Basketball to sourdough: teachers’ ambitious New Year’s resolutions

Sam Alswang

As Christmas passes, followed by Hanukkah and New Years, you are left with the sad, harsh reality that you must return to school. However, students return with a new determination—a new year, new me mentality. But Wilson students are not the only members of the community that return different; our teachers also have goals that they are working towards in this new year. 

Jamaal Wise, resident “Big Man” and beloved algebra teacher, has decided to focus on helping the basketball team at Montgomery Community College win the Junior College National Championship. He feels there is lots of work that he can continue to do in order to help the players as they make a run at the championship, and his goal is to improve the program in the new year. 

Another treasured member of Wilson’s math department, Dale Glasspiegel, will continue his exploration of previous years’ experiments to make foods like yogurt, kombucha, and sauerkraut at home, this year baking sourdough bread. His process will start with making a basic yeast starter that he will feed every day, hopefully helping him prepare for being a father by the end of the year. “The starter relies on me the same way my child will. It needs to be fed and taken care of,” Glasspiegel said. He feels that resolutions are useless if people have no intention of following them. Glasspiegel is prepared to complete his resolution because he “watched endless videos on sourdough,” and knows that by February at least, he will have some tasty bread. 
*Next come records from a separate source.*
Compound & Symmetry & Theory & Formation energy per atom [eV atom⁻¹] & experiment \\
\hline
CoTi$_4$Sb$_2$ & I4/mcm, no. 140 & r²SCAN+rVV10 & -0.51 & - \\
Bi$_3$Se$_4$Br & C2/m, no. 12 & r²SCAN+rVV10 & -0.51 & - \\
spinel cadmium indium sulfide & - & r²SCAN+rVV10 & -0.82 & - \\
CuHfSi$_2$ & P4/nmm, no. 129 & r²SCAN & -0.48 & - \\
hexagonal niobium disilicide & - & r²SCAN & -0.53 & formation enthalpy -32.1 kcal/mol (298 K) \\
ScMg2Ge2 & P-3m1 & r²SCAN & -0.45 & - \\
TlReO4 & I41/a & r²SCAN & -1.66 & - \\
thortveitite-type lutetium pyrosilicate & - & r²SCANh & -3.52 & - \\
Cs2AgNdBr6 & Fm-3m & r²SCAN+rVV10 & -1.80 & - \\
xenotime-type gadolinium arsenate & - & HSE & -2.46 & - \\
WC-type ZrSe & - & r²SCAN & -1.55 & - \\
PtSr$_3$Na$_2$ & Cmmm, no. 65 & r²SCAN & -0.36 & - \\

Gym teacher Desmond Dunham is taking on the new year as a new possibility for improvement. He sees this as an opportunity to challenge himself and the people around him to be better people every day. His time on the track and as a coach has taught him that “we can only grow through challenges,” so he is making it his mission to push himself, his students, and his athletes to grow as people this year. 

Last but not least, 11th-grade assistant principal Julian Pineda is looking to travel to two countries. He says he wants to see Eastern Europe but “not until he masters Excel.”